Customer delight needs to be created instead only satisfying the customer. Customer service is about giving facilities and services that the customer asks for, or delivering service that is expected in today’s competitive world. Most products require additional or long-term support from the organization. These traditional services include delivery, installation, lessons-in-usage, instruction manuals, repairs and maintenance etc. Customer care (and also customer delight) is going beyond the “expectation check list”. Customer care is being proactive in developing relationship with your customer. Always remember “Good customers are worth keeping for life”. Great services can create a great experience and customer delight.
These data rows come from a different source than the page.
{"formula": "BeCdGe₂As₄", "sg": "I4̄2m, no. 121", "case": "(102) surface", "xc": "ML-r2SCAN meta-GGA", "ΔE_H* (r2SCAN) [eV]": -0.37}
{"formula": "CrSn₃I₅Cl₄", "sg": "P3̄, no. 147", "xc": "ML-r2SCAN meta-GGA", "estimated energy band gap [eV]": 1.50}
{"formula": "tin monotelluride", "sg": "Pnma, no. 62", "case": "substitutional Co on the Sn site (Co_{Sn})", "xc": "ML-r²SCAN+rVV10 with HSE06 band edges", "remark": "further charges may be stable", "(+/0) charge transition level above the VBM [eV]": 0.01}
{"formula": "Mn3VO4", "sg": "P-3m1", "xc": "ML-r2SCAN meta-GGA", "r2SCAN high-frequency relative permittivity": 5.79}
{"formula": "SrAlGe (strontium aluminum germanide)", "sg": "I4₁md, no. 109", "case": "Al–Ge antisite pair, charge: 0", "xc": "ML-r2SCAN meta-GGA", "close anti-site pair energy [eV]": 0.42}
{"formula": "HgCd₃Se₄ (mercury cadmium selenide)", "sg": "Pmn2₁, no. 31", "case": "substitutional Li on the Hg site (Li_{Hg})", "xc": "ML-HSE06 hybrid DFT", "remark": "further charges may be stable", "acceptor ionization energy (0/−) [eV]": 0.03}
{"formula": "film of largely disordered Rh₃Y on amorphous Al₂O₃, interfacial oxygen 4.5 nm⁻²", "xc": "ML-r2SCAN meta-GGA", "remark": "a learned potential made the glass", "unrelaxed work of adhesion [J/m²]": 3.38}
{"formula": "Mg₃Ti₃Nb₃Al₈Si₂", "sg": "P4/mmm, no. 123", "xc": "ML-r2SCAN meta-GGA", "Drude plasma frequency [eV]": 3.01}
{"formula": "K₆Ca₃Zr₂O₁₃ (potassium calcium zirconium oxide)", "sg": "P2₁/c, no. 14", "case": "(100) surface, from the bulk band edges", "xc": "ML-r2SCAN meta-GGA", "ionization potential (IP) [eV]": 3.11}
{"formula": "film of crystalline Ti₃V on amorphous HfSiO₄, interfacial oxygen 7 nm⁻²", "xc": "ML-r2SCAN meta-GGA", "remark": "a learned potential made the glass", "unrelaxed work of adhesion [J/m²]": 1.99}
{"formula": "melt-quenched amorphous As₅₆S₄₄", "xc": "an ML model of a learned potential", "dens. [g/cc]": 3.37}
{"formula": "BaNi₂Ge (barium nickel germanide)", "sg": "Pmmn, no. 59", "case": "(111) surface", "xc": "ML-r2SCAN meta-GGA", "workfunction [eV]": 3.11}
{"formula": "Cs₂KHfOF₅", "sg": "P1̄, no. 2", "xc": "ML-r2SCAN meta-GGA", "m_h* [m_e]": 14.4}
{"formula": "I4/mmm Pt2Si(101) on R-3m GaGeTe(0001)", "xc": "ML-r²SCAN+rVV10", "remark": "this method failed a lab check", "work of separation [J/m²]": 0.69}
{"formula": "hexagonal Sc₅Ge₃(0001) contact on rhombohedral NaBiO₃(0001)", "xc": "ML-r²SCAN+rVV10 with HSE06 band edges", "remark": "this method failed a lab check", "n-SBH [eV]": -0.63}
{"formula": "intermetallic Sc₂Cu₆Mo₃Pd", "sg": "P3̄m1, no. 164", "xc": "ML-r2SCAN meta-GGA", "bulk modulus K [GPa]": 162}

{"compound": "IrAg₂In₃Na₂S₈", "space_group": "Pc", "method": "ML-r²SCAN+U and HSE06", "maximum e33 over all directions [C m⁻²]": 0.43}
{"compound": "BCoTeO₆", "space_group": "P312", "method": "ML-r²SCAN+U", "maximum e33 over all directions [C m⁻²]": 0.20}
{"compound": "Hg₃S₂I₂", "space_group": "I2₁3", "method": "ML-r²SCAN+rVV10 and r²SCAN", "maximum e33 over all directions [C m⁻²]": 0.23}
{"compound": "Co₁₄Tl₉K₉O₃₂", "space_group": "P6₃mc", "method": "ML-r²SCAN+U and HSE06", "maximum e33 over all directions [C m⁻²]": 0.21}
{"compound": "Ba3SrNi4F16", "space_group": "Cm", "method": "ML-r2SCAN", "maximum e33 over all directions [C m⁻²]": 0.45}
{"compound": "Co₃MnS₄", "space_group": "Cmm2", "method": "ML-r²SCAN+U and HSE06", "maximum e33 over all directions [C m⁻²]": 0.26}
{"compound": "Cu2InAlO4", "space_group": "I-4", "method": "ML-r2SCAN", "maximum e33 over all directions [C m⁻²]": 0.74}
{"compound": "ordered Ba₀.₅Ca₁.₅Si", "space_group": "Pmc2₁", "method": "ML-r2SCAN", "maximum e33 over all directions [C m⁻²]": 0.30}
{"compound": "PdRuTi₂Sb₂", "space_group": "I4̄2d", "method": "ML-r2SCAN", "maximum e33 over all directions [C m⁻²]": 1.23}
{"compound": "Ba₃O₅Cl", "space_group": "Pmn2₁", "method": "ML-r²SCAN+U and HSE06", "maximum e33 over all directions [C m⁻²]": 0.36}
{"compound": "Al₂Se₂S", "space_group": "Imm2", "method": "ML-r²SCAN+rVV10 and r²SCAN", "maximum e33 over all directions [C m⁻²]": 0.23}
{"compound": "TaV2O6", "space_group": "Cm", "method": "ML-r²SCAN+U and HSE06", "maximum e33 over all directions [C m⁻²]": 1.67}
{"formula": "Bi", "sg": "R3̄m, rhombohedral", "case": "isolated Si impurity", "xc": "ML-r2SCAN+rVV10", "impurity solution energy relative to its pure element [eV]": 1.2}
{"formula": "Pd", "sg": "P6₃/mmc, hexagonal", "case": "isolated Mg impurity", "xc": "ML-r²SCAN", "impurity solution energy relative to its pure element [eV]": -2.1}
Learned estimates of DFT results

Compound & Space group & System & Theory & Energy of formation [eV] \\
\hline
CoMnRh4S8 & F-43m & neutral S vacancy, S-rich & ML-r²SCAN & 2.93 \\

# Machine-learning estimates

zircon-type ZrSiO4(100)/monoclinic Cu2GeS3(010) stack | ML-r2SCAN+rVV10 (remark: this method failed a lab check) | work of separation: 0.84 J/m²
I4/mmm SrGa4(112) on P21/m Zn3Mo2O9(001) | ML-r2SCAN+rVV10 (remark: this method failed a lab check) | work of separation: 0.98 J/m²
Fm-3m ZrB12(110) on I4/mmm MoSi2(001) | ML-r2SCAN+rVV10 (remark: this method failed a lab check) | work of separation: 3.39 J/m²
hexagonal Zr5Si3(0001)/monoclinic As2Te3(201) stack | ML-r2SCAN+rVV10 (remark: this method failed a lab check) | work of separation: 3.01 J/m²
cubic Mo3Ge(100)/A15 W(110) stack | ML-r2SCAN+rVV10 (remark: this method failed a lab check) | work of separation: 5.78 J/m²
oP10-CrB4(001)/cubic MgRh2O4(100) stack | ML-r2SCAN+rVV10 (remark: this method failed a lab check) | work of separation: 4.50 J/m²
α-GaF3(10-14)/cubic Ge(110) stack, fit 2 | ML-r2SCAN+rVV10 (remark: this method failed a lab check) | work of separation: 1.02 J/m²
tetragonal BaTiO3(110)/fcc Cu(110) stack, fit 3 | ML-r2SCAN+rVV10 (remark: this method failed a lab check) | work of separation: 1.32 J/m²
A fitted model's guesses for materials that may not exist

According to ML-r²SCAN+rVV10, bilayer TiNbSe4 (remark: this method failed a lab check) has a W_sep of 0.356 J m-2.
At the ML-r²SCAN+U level, PbMn3O4 in No. 8 shows a predicted VBM–CBM gap of 0.92 eV.
According to ML-r²SCAN on a learned potential's paths, Al hopping between interstitial positions in Sc6Co7Al16 in No. 225 (path: the easiest) has a diffusion barrier of 1.87 eV.
At the ML-DFT-r2SCAN level, V3Re on top of Al2O3 (remark: a learned potential made the glass; this method failed a lab check) shows a gate electrode EWF of 3.93 eV.
At the ML-r²SCAN+rVV10 level, the W(110)–NaCl(110) (rock salt structure) interface (remark: this method failed a lab check) shows an ideal work of separation of 0.63 J m-2.
At the ML-HSE06 with spin–orbit coupling level, In0.75Al0.25As0.375P0.625/In0.9375Ga0.0625As0.8125P0.1875 (substrate: AlP(001)) (remark: this method failed a lab check) shows a conduction band offset (second layer relative to the first layer) of -0.49 eV.
At the ML-r²SCAN+rVV10 level, LiCd4In2AgTe8 in No. 82 shows a rigidity modulus of 12.8 GPa.
At the ML-DFT-r2SCAN level, BeO in No. 221 shows a static relative permittivity of 15.7.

Estimates, from a fitted model

For each compound: ML-estimated E_g [electron-volts]; ML-estimated formation enthalpy per atom [eV/atom]
Ba4GeTe6: 1.05 -1.5
GePbO4: 2.26 -1.4
Sr0.18Zr0.82ZnCu2S4: 2.06 -1.0
La0.8Nb3Tm0.2S6: 0.62 -1.6
Al0.71In0.29As0.76N0.24: 1.31 -0.51
CsCd2InTe4: 1.74 -0.66
P-42m Ag2NaNbS4: 2.38 -0.74
Rb2NaTiF6: 3.09 -3.4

Compound & Space group & Functional & Result \\
\hline
Sc3Ge4Zn2 & Amm2 & ML-r²SCAN & interband ε$_2$ at 0.75 eV 41 \\
CdBFe$_2$O$_5$ & Pmma & ML-r2SCAN+U & energy of the next same-spin conduction band above the lowest conduction band 0.3 eV \\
| formula | space group | system | functional | formation enthalpy [eV] |
|---|---|---|---|---|
| Ni2CuAl | Fm-3m | neutral Ni vacancy, Ni-rich | ML-r²SCAN | 1.09 |
| Ni6Au5 | P1 | neutral Ni vacancy, Ni-rich | ML-r²SCAN | 0.44 |
| Au2SiO3 | #36 | neutral vacant O site, O-rich | ML-r2SCAN+rVV10 | 3.34 |
| AuI3 | #14 | neutral vacant I site, I-rich | ML-r2SCAN+rVV10 | 0.97 |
ML-DFT (r2SCAN) gives orthorhombic Nb5AlSb2 (space group Pmma, #51) a bulk modulus of 158 GPa.
ML-DFT (r2SCAN) gives Sr3Fe4Co10Si6Sn (space group P-6m2) a bulk modulus of 109 GPa.
ML-DFT (r2SCAN) gives LiEu4Bi3N6 (space group Im-3m) a bulk modulus of 73 GPa.
ML-DFT (r2SCAN) predicts that orthorhombic Sr2VO4Cl (space group Pbcm, #57) has a bulk modulus of 61 GPa.
ML-DFT (r2SCAN) predicts that orthorhombic Er3Tm2Fe10Co15 (space group Fmmm, #69) has a bulk modulus of 142 GPa.
ML-DFT (r2SCAN) predicts that orthorhombic Nb4GaNi6Ge2As (space group Fmm2, #42) has a bulk modulus of 197 GPa.
ML-DFT (r2SCAN) gives tetragonal Sr2MgSn4Pt3 (space group I4mm, #107) a bulk modulus of 79 GPa.
ML-DFT (r2SCAN) gives orthorhombic Cs3BaEu4Mo8Ac32 (space group F222, #22) a bulk modulus of 20.3 GPa.
ML-r²SCAN+rVV10 gives Ca3Te2Br2 (space group P-1) a bulk modulus of 28.9 GPa.
ML-DFT (r2SCAN) gives rhombohedral Ra3Mo2O6N2 (space group R-3m, #166) a bulk modulus of 64 GPa.
ML-DFT (r2SCAN) predicts that Al2In2Pd3O12 (space group C2/m) has a bulk modulus of 124 GPa.
ML-DFT (r2SCAN) predicts that Sr2Au4In3 (space group Cmce) has a bulk modulus of 69 GPa.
At the ML-r²SCANh level, CaMoO4 [I41/a, No. 88] shows a static dielectric constant κ of 11.
According to ML-r2SCAN, Rb2ZnTe2 [P42/mcm, No. 132] has a static dielectric constant κ of 8.
At the ML-r2SCAN level, Na4Ga3Si3O12Cl [P-43n] shows a static dielectric constant κ of 4.9.
At the ML-r²SCAN and r²SCAN+rVV10 level, MgVS2 [R-3m, No. 166] shows a static dielectric constant κ of 12.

“Post-industrial society is a conception of late 20th century, which simply emphasizes the declining dependence of the societies on mass manufacturing industry and the increasing roles of service sector, knowledge and information technologies in production. By contrast the industrial society, which precedes post-industrial society, refers to the mass production (factory-based) as the dominant form of production. Definition regarding post-industrial era has come from Daniel Bell, who is also considered as the father of post-industrial society. He suggests that post industrial society includes the birth and growth of a knowledge class, change from goods to service sectors and change from blue-collar to white-collar occupations. For him, all of these could be based on an increasing dependence on science as a means of innovation as well as a means of technical and social change.”
Customer Relationship Management (CRM) refers to the methodologies and tools that help businesses manage customer relationships in an organized way.
For small businesses, customer relationship management includes:
- CRM processes that help identify and target their best customers, generate quality sales leads, and plan and implement marketing campaigns with clear goals and objectives;
- CRM processes that help form individualized relationships with customers (to improve customer satisfaction) and provide the highest level of customer service to the most profitable customers;
- CRM processes that provide employees with the information they need to know their customers’ wants and needs, and build relationships between the company and its customers.
Customer relationship management tools include software and browser-based applications that collect and organize information about customers. For instance, as part of their CRM strategy, a business might use a database of customer information to help construct a customer satisfaction survey, or decide which new product their customers might be interested in.